I am trying to turn the following code to Lux.jl

def generator(gru_units, dense_units, sequence_length, noise_dimension, model_dimension):
   
    # Inputs.
    inputs = tf.keras.layers.Input(shape=(sequence_length, model_dimension))

    # GRU block.
    outputs = tf.keras.layers.GRU(units=gru_units[0], return_sequences=False if len(gru_units) == 1 else True)(inputs)
    for i in range(1, len(gru_units)):
        outputs = tf.keras.layers.GRU(units=gru_units[i], return_sequences=True if i < len(gru_units) - 1 else False)(outputs)

    # Noise vector.
    noise = tf.keras.layers.Input(shape=noise_dimension)
    outputs = tf.keras.layers.Concatenate(axis=-1)([noise, outputs])

    # Dense layers.
    outputs = tf.keras.layers.Dense(units=dense_units)(outputs)
    outputs = tf.keras.layers.Dense(units=model_dimension)(outputs)

    return tf.keras.models.Model([inputs, noise], outputs)

What is the analog of tf.keras.layers.GRU (this will be ultimately a forecasting task).

  • Lux.StatefulRecurrentCell(GRUCell())) ?
  • Lux.Recurrence(...; return_sequence = ... ) ?

I am not sure to fully understand the doc on that.

Moreover, I did not find any actual example of these layers in the doc (there is the LSTM tutorial, but it uses a custom layer).
I cannot get the StatefulRecurrentCell to work.

For example, with (features, timestep, N_seq) = (2,71,16), x = rand(features, timestep, N_seq)

using Randomm, Lux

model = Chain(
    StatefulRecurrentCell(GRUCell(inputsize => 3)),
)
rng = Xoshiro(0)

ps, st = Lux.setup(rng, model)

y, ps = model(x, ps, st)
ERROR: MethodError: no method matching reshape(::Float64, ::Colon, ::Int64)
model = Chain(
        Recurrence(GRUCell(inputsize => 3); return_sequence=false),
    )
rng = Xoshiro(0)

ps, st = Lux.setup(rng, model)

y, ps = model(x, ps, st)
# works

# But
model = Chain(
        Recurrence(GRUCell(inputsize => 3); return_sequence=false),
        Recurrence(GRUCell(inputsize => 3); return_sequence=false),
    )
ERROR: `BatchLastIndex` not supported for AbstractMatrix. You probably want to use `TimeLastIndex`.
# don't work because the first layer output a 2D Matrix not a 3D matrix.

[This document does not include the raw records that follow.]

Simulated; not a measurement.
{"formula": "C7H5Cl2NO2", "space_group": "P2_12_12_1", "property": "band gap", "method": {"name": "HSE06, without phonons or spin–orbit coupling, but for the values that name the coupling", "program": "dft", "known_error": "In our tests on crystals of molecules or rare-gas atoms, HSE06's gap was 2 to 4.6 eV narrower than our G₀W₀'s and 3.8 narrower than one measured band gap, though 0.3 above one edge of absorption."}, "notes": ["HSE06's band edges were sought on its k-mesh, at points where the ground state's bands lie at or near their edges, and where its own levels pointed to a narrower gap. So a place that symmetry doesn't fix is usually taken from those bands, and is only rough.", "Coordinates of k are in the reciprocal axes of the conventional cell."], "structure": {"cell": {"a": 5.012, "b": 6.119, "c": 25.649}, "sites": [["C", "4a", -0.0109, 0.0547, 0.3743], ["C", "4a", 0.0386, 0.8953, 0.4113], ["C", "4a", 0.1176, 0.2589, 0.8578], ["C", "4a", 0.1396, 0.0545, 0.3289], ["C", "4a", 0.1633, 0.1006, 0.8201], ["C", "4a", 0.2159, 0.4235, 0.9465], ["C", "4a", 0.265, 0.2637, 0.9041], ["H", "4a", 0.0751, 0.3979, 0.0529], ["H", "4a", 0.1261, 0.0359, 0.043], ["H", "4a", 0.0498, 0.1009, 0.7842], ["H", "4a", 0.0332, 0.2318, 0.5107], ["H", "4a", 0.1647, 0.6757, 0.1191], ["O", "4a", 0.011, 0.9697, 0.537], ["O", "4a", 0.0841, 0.3874, 0.5148], ["N", "4a", 0.0633, 0.4896, 0.467], ["Cl", "4a", 0.0778, 0.2492, 0.2815], ["Cl", "4a", 0.1196, 0.9551, 0.6562]], "relaxed_in": "r²SCAN+rVV10", "starting_structure": "a measured one from the Crystallography Open Database"}, "values": {"band_gap_eV": 4.7, "gap_type": "indirect, but nearly direct", "valence_top_at": "zone-boundary point k = (0.5, 0, 0.5)", "conduction_bottom_at": "zone-boundary point k = (0, 0.5, 0)", "least_direct_gap_eV": 4.72, "least_direct_gap_at": "near k = (0.42, 0.33, 0)", "band_gap_with_spin_orbit_eV": 4.7}, "ground_state": {"method": "r²SCAN+rVV10", "program": "dft", "energy_above_hull_meV_per_atom": 348, "band_gap_eV": 3.87, "magnetic_order": "none"}, "notes_on_the_results": {"notes": ["Spin–orbit coupling doesn't change the gap in r²SCAN on this structure, and so is taken not to change HSE06's.", "The remaining notes are on the crystal's structure and ground state.", "Its volume ends 7% smaller than in the measured structure from which it began. The calculation leaves out thermal and zero-point expansion."]}, "run_times": {"this_property": ["HSE06 single point with band energies (68 atoms, 12 k-points, bands at 8 k-points): 2.2 min on 32 vCPUs (Intel Xeon).", "r²SCAN single point, 2 runs (68 atoms): 21 s (18 k-points) and 42 s (48 k-points) on 16 vCPUs (Intel Xeon).", "r²SCAN single point with band energies, 2 runs (68 atoms, 18 k-points): 58 s (bands at 30 k-points) and 60 s (bands at 42 k-points) on 16 vCPUs (Intel Xeon).", "r²SCAN+SOC single point with band energies (68 atoms, 18 k-points, with a search for the band edges over many further k-points): 6.3 min on 16 vCPUs (Intel Xeon).", "Together these used 3.7 vCPU-hours.", "Of these, the runs added for a study of the band edges with spin–orbit coupling (methods run: r²SCAN, r²SCAN+SOC) used 2.5 vCPU-hours.", "A calculation may also rest on runs that weren't added for it."]}}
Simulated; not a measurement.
{"formula": "K3Cr11S18", "space_group": "C2/m", "property": "band gap and magnetic moments under pressure", "method": {"name": "r²SCAN, from cells of slightly less and more volume with the shape and atoms relaxed, at 0 K", "program": "dft", "known_error": "In our tests of r²SCAN on nine mostly stiff crystals without moments, the gap's dE/d ln V was on average 1.0 eV from the measured one and its dE/dP 7 meV per GPa, though a soft crystal's error per GPa can be many times that, and those tests say nothing of a magnet's slopes."}, "notes": ["The remaining notes are on the crystal's structure and ground state.", "r²SCAN can choose the wrong magnetic order, or give one to a crystal that really has none."], "caution": "Some of these results are doubtful; see the notes after them.", "values": {"gap_slope_with_pressure_meV_per_GPa": null, "gap_slope_with_log_volume_eV": null, "least_direct_gap_slope_with_log_volume_eV": 0.84, "log_moment_slope_with_log_volume": 0.32, "hydrostatic_bulk_modulus_GPa": 58.1}, "structure": {"cell": {"a": 21.28, "b": 3.508, "c": 16.439, "beta": 99.82}, "sites": [["K", "2a", 0, 0, 0], ["K", "4i", 0.3046, 0, 0.4074], ["Cr", "2d", 0, 0.5, 0.5], ["Cr", "4i", 0.0308, 0, 0.7527], ["Cr", "4i", 0.0899, 0, 0.3663], ["Cr", "4i", 0.2079, 0, 0.0713], ["Cr", "4i", 0.3328, 0, 0.1792], ["Cr", "4i", 0.3488, 0, 0.7761], ["S", "4i", 0.076, 0, 0.2178], ["S", "4i", 0.0787, 0, 0.5075], ["S", "4i", 0.1357, 0, 0.7266], ["S", "4i", 0.2064, 0, 0.9241], ["S", "4i", 0.2267, 0, 0.2183], ["S", "4i", 0.3327, 0, 0.6239], ["S", "4i", 0.3657, 0, 0.9259], ["S", "4i", 0.4379, 0, 0.1512], ["S", "4i", 0.4955, 0, 0.6469]], "relaxed_in": "r²SCAN", "starting_structure": "a calculated one from the Materials Project"}, "ground_state": {"method": "r²SCAN", "program": "dft", "energy_above_hull_meV_per_atom": 0, "band_gap_eV": 1.34, "magnetic_order": "antiferromagnetic"}, "notes_on_the_results": {"notes": ["With 2% less and more volume (steps of 0.02 in ln V), and the shape and atoms relaxed, in the same magnetic order, the pressure changes by +1.22 and −1.10 GPa, which is a bulk modulus of 58.1 GPa. Each 1% of volume changes a by 0.25%, b by 0.24% and c by 0.48%, and the angles too.", "The r²SCAN gap changes by −20 meV when squeezed and by +12 meV when stretched. Those make no single slope. The squeezed side alone gives a dE/d ln V of 1.01 eV and the stretched side 0.60, and neither counts as a result.", "The least direct gap changes by −19 meV when squeezed and by +15 meV when stretched, so its dE/d ln V is 0.84 eV and its dE/dP is −14.5 meV per GPa.", "The integral of the spin density's size, which is 1.13 μB per atom, changes by −0.64% when squeezed and by +0.62% when stretched, so d ln m/d ln V is 0.32.", "A slope of under 1 eV in the volume is within the method's error, so even its sign is unsure.", "The remaining notes are on the crystal's structure and ground state.", "Without a U, the gap in r²SCAN of a compound with moments on an open d shell can be several times too narrow."]}, "run_times": {"this_property": ["r²SCAN relaxation in a fixed cell, 7 runs (64 atoms, 42 k-points, spin-polarised): from 89 s (3 steps) to 2.3 min (4 steps) on 16 vCPUs (AMD EPYC), summing to 13 min.", "r²SCAN single point with band energies, 3 runs (64 atoms, 42 k-points, spin-polarised): from 65 s (bands at 19 k-points) to 73 s (bands at 23 k-points) on 16 vCPUs (AMD EPYC), summing to 3.4 min.", "Together these used 4.5 vCPU-hours."]}}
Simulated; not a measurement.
{"formula": "Ti3Hg", "space_group": "Pm-3m", "property": "orbital make-up of the electronic states", "method": {"name": "r²SCAN, with Löwdin's projections of the states", "program": "our DFT code", "known_error": "In our tests on 61 crystals, our DFT code and VASP agreed within 0.05 eV on a centre and 1 point on a share nine times in ten, but another choice of orbitals often changes a share by 10 to 60% of itself, and typically moves a centre by 0.1 eV, or by 0.3 for an early metal's d and 0.7 for a metal's p."}, "notes": ["Our DFT code projects the states on free atoms' orbitals, made orthogonal by Löwdin's method, and our own script averages over energy, so counts and shares are approximate.", "A shell's centre is the mean energy of the middle 80% of its filled states, over all its element's atoms, and its marks are the means around their 10% and 90% points. Its count includes its share of the bonds, so a formally empty shell has one too.", "Energies are from the Fermi level, and states are counted down to −17 eV. A shell may have gaps between its marks, so its centre is a mean and needn't be a level. Weight in a distant band can pull a mark far out, and the centre too.", "Densities of states are of both spins, and are converged to about 5%, except beside narrow peaks and in dips. Those at the Fermi level are averaged over about 0.1 eV, so beside a steep edge they take in its tail.", "The rest of the states lies in shells that aren't named, such as most elements' outer s, or in no orbital, as between the atoms. Most metals' empty p shells aren't projected on, so their neighbours' counts and shares take in part of that weight.", "These states are calculated without spin–orbit coupling, which would split Hg 5d.", "The remaining notes are on the crystal's structure and ground state.", "A real form can lie above another if it is made at high pressure or temperature. DFT can also misrank two forms, as r²SCAN puts rutile above anatase, and hcp Co above bcc.", "r²SCAN can give a metal moments that are too large, or that the real one lacks, and can choose the wrong order."], "caution": "The crystal's structure or ground state is in some doubt; see the notes after the results.", "structure": {"cell": {"a": 4.16}, "sites": [["Ti", "3c", 0, 0.5, 0.5], ["Hg", "1a", 0, 0, 0]], "relaxed_in": "r²SCAN", "starting_structure": "a calculated one from the Materials Project"}, "values": {"filled_shells": {"Ti 3d": {"electrons_per_atom": 3.0, "centre_eV": -1.23, "lower_mark_eV": -3.6, "upper_mark_eV": -0.3}, "Hg 5d": {"electrons_per_atom": 9.8, "centre_eV": -7.76, "lower_mark_eV": -7.9, "upper_mark_eV": -7.5}}, "states_at_the_fermi_level_per_eV_per_atom": 0.6, "mean_states_per_eV_per_atom_in_ranges_from_the_fermi_level": {"−1.5 to 0 eV": 1.19, "−0.3 to 0 eV": 1.03, "0 to 0.3 eV": 0.46, "0 to 1.5 eV": 0.89}, "shares_at_the_fermi_level_percent": {"Ti 3d": 88, "Hg 5d": 2, "the rest": 10}, "states_at_the_fermi_level_per_eV_per_atom_of_its_element": {"Ti 3d": 0.71, "Hg 5d": 0.038}}, "ground_state": {"method": "r²SCAN", "program": "our DFT code", "energy_above_hull_meV_per_atom": 35, "magnetic_order": "ferromagnetic"}, "notes_on_the_results": {"notes": ["Within 1.5 eV of the Fermi level the density of states, per eV and atom and averaged over about 0.1 eV, is highest (1.65) at +0.70 eV. It stays above half of that from +0.53 to +1.03 eV. Within 1.5 eV of the Fermi level it is lowest (0.45) at +0.20 eV.", "The remaining notes are on the crystal's structure and ground state.", "The crystal lies 35 meV per atom above another structure of this formula, a measured one (COD 1523041) in space group Pm-3n."]}, "run_times": {"this_property": ["Our DFT code, r²SCAN single point with density of states, 2 runs (4 atoms, 9×9×9 k-mesh, 16×16×16 k-mesh for the density of states, spin-polarised): 24 to 25 s each on 4 vCPUs (AMD EPYC)."]}}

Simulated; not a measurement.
{"formula": "C13H15NOS2", "space_group": "P2_1", "property": "Bader charges", "method": {"name": "r²SCAN+rVV10, with Bader's analysis of the density", "program": "our DFT code", "known_error": "In our tests on over 100 crystals, our DFT code's and VASP's mean charges of an element differed by 0.01 e in the median, and by about 0.3 e at most, in perchlorates, where our DFT code's match a calculation with all the electrons."}, "notes": ["Sites are numbered by element in the order of the structure's list, and are given only where an element's atoms differ by 0.05 e or more.", "A Bader charge is not an oxidation state: in a salt it's usually smaller, and in an alloy it also counts how the atoms share the space.", "Our own script averages the atoms' charges, and gives any maximum of the density on a bond between two like atoms of a non-metal or metalloid to those atoms.", "The remaining notes are on the crystal's structure and ground state.", "In a crystal of molecules, the gap in r²SCAN+rVV10 was typically 35 to 45% narrower than by G₀W₀ in our tests."], "values": {"mean_charges_e": {"C": 0.1, "H": 0.05, "O": -1.2, "N": -1.22, "S": 0.15}, "charges_of_unlike_sites_e": {"C1": 0.01, "C2": 1.41, "C3": 0.0, "C4": -0.05, "C5": -0.04, "C6": 0.01, "C7": -0.01, "C8": -0.03, "C9": 0.34, "C10": -0.05, "C11": -0.06, "C12": -0.06, "C13": -0.11, "H1": 0.06, "H2": 0.06, "H3": 0.06, "H4": 0.05, "H5": 0.03, "H6": 0.1, "H7": 0.01, "H8": 0.01, "H9": 0.02, "H10": 0.09, "H11": 0.05, "H12": 0.05, "H13": 0.04, "H14": 0.07, "H15": 0.08, "S1": 0.11, "S2": 0.19}, "mean_basin_volumes_Å3": {"C": 9.4, "H": 6.4, "O": 17.4, "N": 11.0, "S": 27.5}}, "structure": {"cell": {"a": 8.83, "b": 6.921, "c": 10.094, "beta": 96.42}, "sites": [["C", "2a", 0.0322, 0, 0.3357], ["C", "2a", 0.0746, 0.347, 0.7242], ["C", "2a", 0.1634, 0.0316, 0.2526], ["C", "2a", 0.1839, 0.7739, 0.905], ["C", "2a", 0.2181, 0.6383, 1.0053], ["C", "2a", 0.2377, 0.9469, 0.6975], ["C", "2a", 0.2665, 0.3766, 0.5571], ["C", "2a", 0.2793, 0.799, 0.8046], ["C", "2a", 0.3043, 0.1466, 0.7381], ["C", "2a", 0.3512, 0.5301, 1.009], ["C", "2a", 0.4125, 0.6893, 0.8094], ["C", "2a", 0.4499, 0.5584, 0.9127], ["C", "2a", 0.4663, 0.1711, 0.703], ["H", "2a", 0.0313, 0.633, 0.6519], ["H", "2a", 0.0731, 0.9554, 0.4374], ["H", "2a", 0.0811, 0.8604, 0.9032], ["H", "2a", 0.1138, 0.9596, 0.6803], ["H", "2a", 0.1219, 0.0732, 0.1506], ["H", "2a", 0.1411, 0.6192, 0.0804], ["H", "2a", 0.2374, 0.1458, 0.2974], ["H", "2a", 0.23, 0.8995, 0.2475], ["H", "2a", 0.2784, 0.9031, 0.6035], ["H", "2a", 0.3005, 0.1685, 0.8446], ["H", "2a", 0.378, 0.4233, 0.0865], ["H", "2a", 0.4439, -0.022, 0.0814], ["H", "2a", 0.4869, 0.7047, 0.7313], ["H", "2a", 0.4644, 0.7629, 0.2269], ["H", "2a", 0.4759, 0.5333, 0.3039], ["O", "2a", 0.0493, 0.2547, 0.8216], ["N", "2a", 0.2111, 0.3028, 0.6683], ["S", "2a", 0.1884, 0.527, 0.4412], ["S", "2a", 0.4467, 0.285, 0.5412]], "relaxed_in": "r²SCAN+rVV10", "starting_structure": "a measured one from the Crystallography Open Database"}, "ground_state": {"method": "r²SCAN+rVV10", "program": "our DFT code", "energy_above_hull_meV_per_atom": 151, "magnetic_order": "none"}, "notes_on_the_results": {"notes": ["The remaining notes are on the crystal's structure and ground state.", "Its volume ends 9% smaller than in the measured structure from which it began. The calculation leaves out thermal and zero-point expansion."]}, "run_times": {"this_property": ["Our DFT code, r²SCAN+rVV10 single point with Bader charges (64 atoms, 72 k-points): 42 s on 16 vCPUs (AMD EPYC)."]}}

Maybe somehow linked to this questions

You are explicitly requesting the layer not to return the sequence return_sequence=false, so it will output a matrix.

What you want in this situation is

model = Chain(
    Recurrence(GRUCell(inputsize => 3); return_sequence=true),
    Recurrence(GRUCell(inputsize => 3); return_sequence=false),
)

StatefulRecurrentCell is a completely different model that caches the carry and output of the underlying cell; it is useful when defining custom pipelines without figuring out how to cache those objects.